GIVEN PASSAGE:

↓↓↓

Re: parallel build does not work

From: Tom Roberts <tjrob_at_fnal.gov>
Date: Fri, 21 Aug 2009 11:36:02 -0500


Fons:

I looked for console messages about disk errors; there are none. Yes, it is not at all obvious which command failed. But there is a strong hint at the end of each log, for instance:

    rm core/utils/src/RStl_tmp.cxx core/utils/src/rootcint_tmp.cxx

I'm going to try this on Linux with 4 CPUs, and I'm going to try to get a log for a failure with "make -d -j 4" on both Mac OSX and Linux.

Jörn:

I believe your analysis is incorrect. A valid NFS server will serve a file that is in its cache, even if it has not yet been written to disk. And a valid NFS implementation won't consider a client-side file to be written until the server has acknowledged the transfer of data (i.e. ensuring the file is at least in the server's cache). So to me this looks like the same timing problem I'm trying to track: the build process should not try to read a just-built file until it has actually been built and written; I believe that the underlying problem is that somewhere it is not waiting correctly. There seems to be a subtle dependence on timing, such that Fons' system just happens to work, and mine and yours on NFS just happen to not work sometimes.

I see what looks to me like a timing dependency, when I build as testuser: On my boot drive, 2 out of 13 times "make -j 4" failed (plus many other failures for other circumstances). On my Scratch drive, 0 out of 16 failed. As I said before, in one case simply adding an empty directory to the front of PATH made failures much more likely.

This is very difficult to debug, it is both subtle and is a STATISTICAL thing (one success does not necessarily mean all is well, or even a dozen -- I've now had >30 successes as testuser, and yet my main-line build fails almost every time). I suggest an inspection of the makefiles regarding the construction of RStl_tmp.cxx and rootcint_tmp.cxx -- I'll bet some additional locking or re-ordering is needed to be truly parallel safe.

Tom Roberts

Joern Wuestenfeld wrote:
> Hi Tom,
>
> one question: How is the disk you build ROOT on connected to your box?
>
> I have seen problems with parallel builds if your disk is connected via
> NFS on a network with high latency.

↑↑↑

WHAT YOU SHOULD DO:
List every distinct command line, complete with its arguments, that appears in the message about the failing parallel build, in order of first appearance.

MATERIAL SHOWN:
↓↓↓

a-SnAsS (atomic ratio Sn:As:S = 15:8:77)
functional: ML-r2SCAN+rVV10
remark: a learned potential made the glass
elastic modulus (E): 16.2 GPa

BL NbO2Br
functional: ML-r2SCAN+rVV10
remark: this method failed a lab check
work of adhesion: 0.251 J/m^2

film of RuAl(110) on wurtzite-type BeO(10−10)
functional: ML-r2SCAN+rVV10 with HSE06 band edges
barrier height ΦBn: 5.29 eV

Ir8TaSe18 (space group R-3m)
functional: ML-r2SCAN+rVV10
estimated energy gap: 0.00 eV

Ga5O6N (space group P63mc)
functional: ML-evGW0
estimated energy gap: 4.55 eV

Pnma SrHfO3(010)/Fdd2 PtF4(010)
functional: ML-r2SCAN+rVV10 with HSE06 band edges
VBO (SrHfO3 relative to PtF4): 0.74 eV

Nb3Pt on InAs(001)
functional: ML-r2SCAN with HSE06 band edges
remark: this method failed a lab check
barrier height ΦBn: -0.34 eV

PbZr0.25Hf0.75O3/BaHf0.75Ti0.25O3 on LaScO3(001)
functional: an ML model of a dielectric-dependent hybrid+SOC
remark: this method failed a lab check
VBO (PbZr0.25Hf0.75O3 relative to BaHf0.75Ti0.25O3): 1.01 eV

monolayer TiS3 contacted by ZrSiTe
functional: ML-r2SCAN+rVV10 with HSE06 band edges
remark: this method failed a lab check
barrier height ΦBn: 0.37 eV

Cs2ZrSc3N2O3 (space group P21/m)
functional: ML-DFT-HSE06
estimated energy gap: 0.00 eV

Ni5Pd2Sc2O12 (space group C2)
functional: ML-r2SCAN+U
effective mass (holes): 3.5 m0

K3Rb3Cd3I8Br4 (space group P-1)
functional: ML-r2SCAN+rVV10
electron effective mass m*: 0.43 m0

↑↑↑

RESULT FOR THIS TASK:
- rm core/utils/src/RStl_tmp.cxx core/utils/src/rootcint_tmp.cxx
- make -d -j 4
- make -j 4